▶ **What the task asks**
Using the page on Common Table Expressions, answer the following:
1. Which kind of functions, placed inside CTEs, serves to keep only the latest record per group?
2. What technique is used in CTEs to reshape rows into columns?
3. With which clause is a Common Table Expression defined?

╭─ Document section

SQL Expert

CTE Deep Dive

Master advanced Common Table Expression patterns for recursive queries, hierarchical data traversal, and complex data transformations.

Recursive CTEs — traverse parent-child hierarchies and graph-like structures
Deduplication — keep only the latest record per group using window functions inside CTEs
Pivoting — reshape rows into columns with conditional aggregation in CTEs
Multiple CTEs — chain or branch CTEs to build readable, modular query pipelines Write queries that are both powerful and maintainable.

What Is a CTE?

DfCommon Table Expression (CTE)

A temporary named result set defined with the WITH clause that exists only for the duration of a single query. CTEs improve readability, enable recursion, and allow self-referencing queries that would otherwise require temporary tables or subqueries.

╰─
╭─ Information shown

"symmetry": "B1 (∥ a)", "relative_intensity": 0, "raman_active": true, "kinetic_energy": "Se 55%, O 39%"}, {"frequency_cm-1": 100, "symmetry": "B2 (∥ b)", "relative_intensity": 4, "raman_active": true, "kinetic_energy": "Se 49%, O 29%, Fe 19%"}, {"frequency_cm-1": 107, "symmetry": "A1 (∥ c)", "relative_intensity": 0, "raman_active": true, "kinetic_energy": "O 50%, Se 42%"}, {"frequency_cm-1": 111, "symmetry": "A2", "relative_intensity": null, "raman_active": true, "kinetic_energy": "Se 70%, O 28%", "motion": "shifts Se₂O₅ groups"}, {"frequency_cm-1": 115, "symmetry": "B2 (∥ b)", "relative_intensity": 0, "raman_active": true, "kinetic_energy": "O 83%"}, {"frequency_cm-1": 121, "symmetry": "A2", "relative_intensity": null, "raman_active": true, "kinetic_energy": "Se 63%, O 36%", "motion": "turns Se₂O₅ groups"}, {"frequency_cm-1": 124, "symmetry": "A1 (∥ c)", "relative_intensity": 0, "raman_active": true, "kinetic_energy": "Se 62%, O 35%", "motion": "turns Se₂O₅ groups"}, {"frequency_cm-1": 126, "symmetry": "B2 (∥ b)", "relative_intensity": 0, "raman_active": true, "kinetic_energy": "Se 51%, O 43%"}, {"frequency_cm-1": 127, "symmetry": "B1 (∥ a)", "relative_intensity": 0, "raman_active": true, "kinetic_energy": "O 53%, Se 33%"}, {"frequency_cm-1": 135, "symmetry": "A2", "relative_intensity": null, "raman_active": true, "kinetic_energy": "Se 63%, O 31%"}, {"frequency_cm-1": 146, "symmetry": "B2 (∥ b)", "relative_intensity": 0, "raman_active": true, "kinetic_energy": "Se 57%, O 35%"}, {"frequency_cm-1": 148, "symmetry": "B1 (∥ a)", "relative_intensity": 2, "raman_active": true, "kinetic_energy": "O 86%", "motion": "bends Se₂O₅ groups"}, {"frequency_cm-1": 150, "symmetry": "A1 (∥ c)", "relative_intensity": 0, "raman_active": true, "kinetic_energy": "Se 54%, O 37%"}, {"frequency_cm-1": 151, "symmetry": "B1 (∥ a)", "relative_intensity": 2, "raman_active": true, "kinetic_energy": "Se 62%, O 30%", "motion": "turns Se₂O₅ groups"}, {"frequency_cm-1": 153, "symmetry": "A2", "relative_intensity": null, "raman_active": true, "kinetic_energy": "Se 54%, O 41%"}, {"frequency_cm-1": 163, "symmetry": "B2 (∥ b)", "relative_intensity": 2, "raman_active": true, "kinetic_energy": "O 69%, Se 18%", "motion": "turns Se₂O₅ groups"}, {"frequency_cm-1": 173, "symmetry": "B1 (∥ a)", "relative_intensity": 0, "raman_active": true, "kinetic_energy": "Se 60%, O 38%"}, {"frequency_cm-1": 176, "symmetry": "A2", "relative_intensity": null, "raman_active": true, "kinetic_energy": "O 54%, Se 45%", "motion": "bends Se₂O₅ groups"}, {"frequency_cm-1": 177, "symmetry": "A1 (∥ c)", "relative_intensity": 4, "raman_active": true, "kinetic_energy": "O 71%, Se 23%", "motion": "bends Se₂O₅ groups"}, {"frequency_cm-1": 178, "symmetry": "B2 (∥ b)", "relative_intensity": 1,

╰─

▶ **Result**
1. Window functions
2. Conditional aggregation
3. The WITH clause